Jeremiah Mathew Dillon, A Biography

By 1874

By: Marlow Bumpus
March 29 2004

My great Grandfather, Jeremiah Mathew Dillon, was born somewhere in Ireland in 1842 or 43 to Jeremiah and Margaret Dillon. In 1850, toward the end of the potato famine when Jeremiah was 7 and his older brother David was 13, the family immigrated to America. The Dillon's landed in New York and were there when the census enumerator counted them in the Eastern Division of the First Ward of New York City. Jeremiah Sr. was 36 and Margaret was 35. Living in the same house was a family by the name of Dean. They were John 30, Mary 24, Ellen 1 and a fellow named Charles Cayhill. The new Irish emigrants were not liked then, not even by the American born Irish. Times were tough and there was not much work. Many of the Irish of the day joined gangs of New Irish and Old Irish that had a deep hatred toward one another and battles were fought. The New Irish stuck together in the run-down tenements. Many of them migrated west early on and started new settlements. Many worked the many mineral mines of California, Colorado, Missouri, Nevada, Pennsylvania, and other points "out west" There was one mining town in Colorado in the last half of the 19th century that was almost all Irish.
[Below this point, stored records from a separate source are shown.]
Relaxed point defects in PbSnTe2 (P4/mmm)

Each is one defect in a periodic cell, named by the atoms that it adds and removes. Nearby atoms may have rearranged, and its site needn't be the most stable one. Unless it was free, the lattice is the bulk crystal's, which may come from another functional.

One Te vacancy (Pb12Sn12Te23, charge +2), loosely relaxed in r2SCAN+rVV10:
47
Lattice="-4.5366 -9.0731 -6.4141 4.5366 -9.0731 6.4141 -9.0731 4.5366 6.4141" pbc="T T T"
Sn -6.825 -6.826 -3.263
Te -4.548 -9.087 -3.209
Sn -2.243 -6.757 -2.936
Pb -4.471 -13.605 -0.005
Pb -0.043 -13.592 -0.01
Te -2.211 -11.371 -0.006
Pb -4.54 -9.073 -0.003
Te -11.32 -6.784 -0.003
Te -6.857 -6.767 -0.011
Te -2.264 -6.778 0.031
Pb -9.027 -4.55 -0.002
Pb -4.602 -4.538 -0.005
Te -2.245 -2.25 -0.037
Pb -0.093 -0.074 -0.006
Sn -6.84 -11.399 2.922
Sn -2.286 -2.269 3.107
Te -4.536 -13.622 3.199
Te 0.014 -13.591 3.203
Te -9.066 -9.064 3.189
Te -0.014 -9.075 3.196
Te -4.509 -9.047 3.199
Sn -11.351 -6.809 3.175
Sn -6.805 -6.798 3.222
Te -9.066 -4.538 3.207
Te -4.544 -4.538 3.185
Te 0.021 -4.528 3.213
Sn -6.81 -2.28 3.208
Te -9.079 0.005 3.217
Te -4.512 0.01 3.203
Sn -2.254 -11.319 3.252
Sn -2.261 -6.805 3.303
Te -2.262 -11.32 6.422
Pb 0 -9.07 6.407
Pb -4.434 -8.991 6.411
Te -6.815 -6.823 6.397
Te -2.287 -6.819 6.445
Te 2.27 -6.82 6.389
Pb -9.029 -4.519 6.409
Pb -4.592 -4.546 6.394
Te -6.802 -2.266 6.404
Te -2.267 -2.293 6.375
Pb -9.016 0.012 6.424
Pb -4.576 -0.014 6.405
Sn -6.817 -6.812 9.539
Te -4.52 -4.534 9.597
Sn -6.81 -2.251 9.606
Sn -2.267 -6.798 9.691

One Te vacancy (Pb12Sn12Te23, charge -2), relaxed in r2SCAN+rVV10:
47
Lattice="-4.5366 -9.0731 -6.4141 4.5366 -9.0731 6.4141 -9.0731 4.5366 6.4141" pbc="T T T"
Pb -4.675 -9.212 -4.09
Sn -2.384 -11.101 -3.192
Sn -2.632 -7.036 -3.09
Sn -6.569 -6.747 -3.144
Pb -4.491 -8.997 -0.607
Te -2.171 -2.208 -0.159
Te -2.258 -11.352 -0.055
Te -2.282 -6.874 -0.125
Te -6.709 -6.794 -0.072
Pb -9.104 -4.523 -0.088
Pb -4.416 -4.354 -0.073
Te -6.762 -11.339 -0.008
Pb -9.087 -8.96 -0.046
Te -4.558 -9.181 3.031
Te 0.076 -13.658 3.14
Te -4.45 -13.647 3.14
Te 0.101 -9.061 3.139
Te -9.09 -4.661 3.125
Te 0.011 -4.67 3.128
Te -4.199 -4.306 3.145
Te -4.569 -0.095 3.134
Te -8.975 0.014 3.095
Sn -2.474 -11.373 3.151
Te -8.946 -9.081 3.151
Sn -6.955 -6.878 3.223
Sn -6.844 -2.139 3.217
Sn -6.749 -11.272 3.282
Sn 2.168 -6.806 3.268
Sn -2.26 -6.693 3.255
Sn -2.369 -2.07 3.47
Pb -4.707 -9.26 6.232
Te -6.914 -11.512 6.305
Te -2.25 -11.352 6.33
Pb 0.036 -9.07 6.339
Te -2.286 -6.894 6.285
Te -6.737 -6.824 6.305
Te 2.338 -6.835 6.332
Te -6.777 -2.273 6.32
Pb -9.069 0.084 6.318
Te -6.827 2.261 6.345
Pb -9.096 -9.095 6.355
Pb 0.019 -4.67 6.365
Pb -9.063 -4.572 6.357
Pb -4.532 -4.512 6.472
Te -4.538 -4.613 9.621
Sn -2.455 -6.773 9.674
Sn -6.75 -6.665 9.661

One Te vacancy (Pb12Sn12Te23, charge +1, atomic moments summing to 0.4 μB), relaxed in r2SCAN+rVV10:
47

It was founded by an Irishman who would only hire Irish.

I'm not sure where Jeremiah's family moved to or when they left New York I suspect they were the Dillon family recorded in the 1880 census in Dakota County Minnesota and that Jeremiah Mathew joined the army serving in the Civil War for the Union, mostly in the Mid Western States around Missouri Kansas and Arkansas.

After the war Jeremiah worked at whatever he could and moved often to stay employed. Such was his pattern the rest of his life. At some point he met Clara Olive Gardner who was born in Effingham, Illinois, July 3, 1857. They were married in Clarksville, Arkansas on June 15, 1871. Clara described Jeremiah Mathew Dillon as having "blue eyes, auburn hair, curly or wavy, medium sized, 5 ft. 5 to 8 inches tall, maximum weight, 160 lbs." She claimed he worked as a "bookkeeper, engineer, saloonkeeper, merchant and jack-of-all-trades". Clara said her father deserted the family after the war and that she eventually took her younger sister and moved to Louisville, Kentucky leaving her older brother Frank and sister Elizabeth on the family farm.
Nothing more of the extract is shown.